• **Requirement A**:
According to the article on detecting online hate speech, in which year was the dataset of Twitter users published?
• **Requirement B**:
The article on detecting online hate speech says it is hard to imagine a life without online access for certain activities. List all the activities it names there.

Detecting online hate speech with graph machine learning

As technology advances and connects humanity at a scale never before possible, the spread and impact online hate speech is greater than ever before.

"Hate" written on chalkboard with eraser branded with "Stellargraph" rubbing it out

Over three decades, the internet has grown from a small network of computers used by research scientists to communicate and exchange data to a medium that has penetrated almost every aspect of our day-to-day lives. It’s hard to imagine a life without online access for business, shopping, and socialising.

But the technology that has connected us at a scale never before possible has also amplified some of our worst qualities. Online hate speech spreads across the globe, with short and long term consequences for individuals and societies.

These consequences are often difficult to measure and predict. Online social media websites and mobile apps have inadvertently become the platform for the spread and proliferation of hate speech.

Our Data61 and StellarGraph’s team of graph analytics experts looked at whether they could detect hateful users based on their activities on Twitter.

How graph machine learning is detecting hate speech

We developed and compared two machine learning methods for classifying a small subset of Twitter’s users as hateful, or not hateful. To do this we used a freely-available dataset of Twitter users published in 2018 by researchers from Universidade Federal de Minas Gerais in Brazil.

• **Provided data**:
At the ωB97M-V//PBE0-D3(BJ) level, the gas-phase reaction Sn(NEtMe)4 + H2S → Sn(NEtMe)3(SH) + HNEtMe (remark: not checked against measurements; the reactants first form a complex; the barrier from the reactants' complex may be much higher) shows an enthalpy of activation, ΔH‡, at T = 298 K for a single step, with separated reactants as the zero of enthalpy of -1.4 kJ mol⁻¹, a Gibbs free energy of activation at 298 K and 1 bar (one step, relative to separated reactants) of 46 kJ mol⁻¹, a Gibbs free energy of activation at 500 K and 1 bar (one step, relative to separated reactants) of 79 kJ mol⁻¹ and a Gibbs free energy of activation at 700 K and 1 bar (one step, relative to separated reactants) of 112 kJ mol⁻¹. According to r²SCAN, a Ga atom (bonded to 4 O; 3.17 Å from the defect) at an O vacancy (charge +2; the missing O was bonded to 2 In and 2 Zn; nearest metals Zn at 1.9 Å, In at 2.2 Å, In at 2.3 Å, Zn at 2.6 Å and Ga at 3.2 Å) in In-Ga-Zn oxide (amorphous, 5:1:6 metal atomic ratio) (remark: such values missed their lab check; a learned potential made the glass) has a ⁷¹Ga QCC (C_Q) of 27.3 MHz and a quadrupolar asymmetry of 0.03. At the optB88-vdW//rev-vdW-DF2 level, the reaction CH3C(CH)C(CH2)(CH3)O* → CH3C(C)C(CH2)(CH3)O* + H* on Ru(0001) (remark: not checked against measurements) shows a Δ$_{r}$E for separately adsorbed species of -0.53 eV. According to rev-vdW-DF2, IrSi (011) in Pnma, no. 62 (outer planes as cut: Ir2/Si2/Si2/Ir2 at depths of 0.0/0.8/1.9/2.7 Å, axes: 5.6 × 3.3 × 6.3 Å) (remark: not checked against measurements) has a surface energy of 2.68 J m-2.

• **Problem solution A**:
2018

• **Problem solution B**:
Business, shopping, and socialising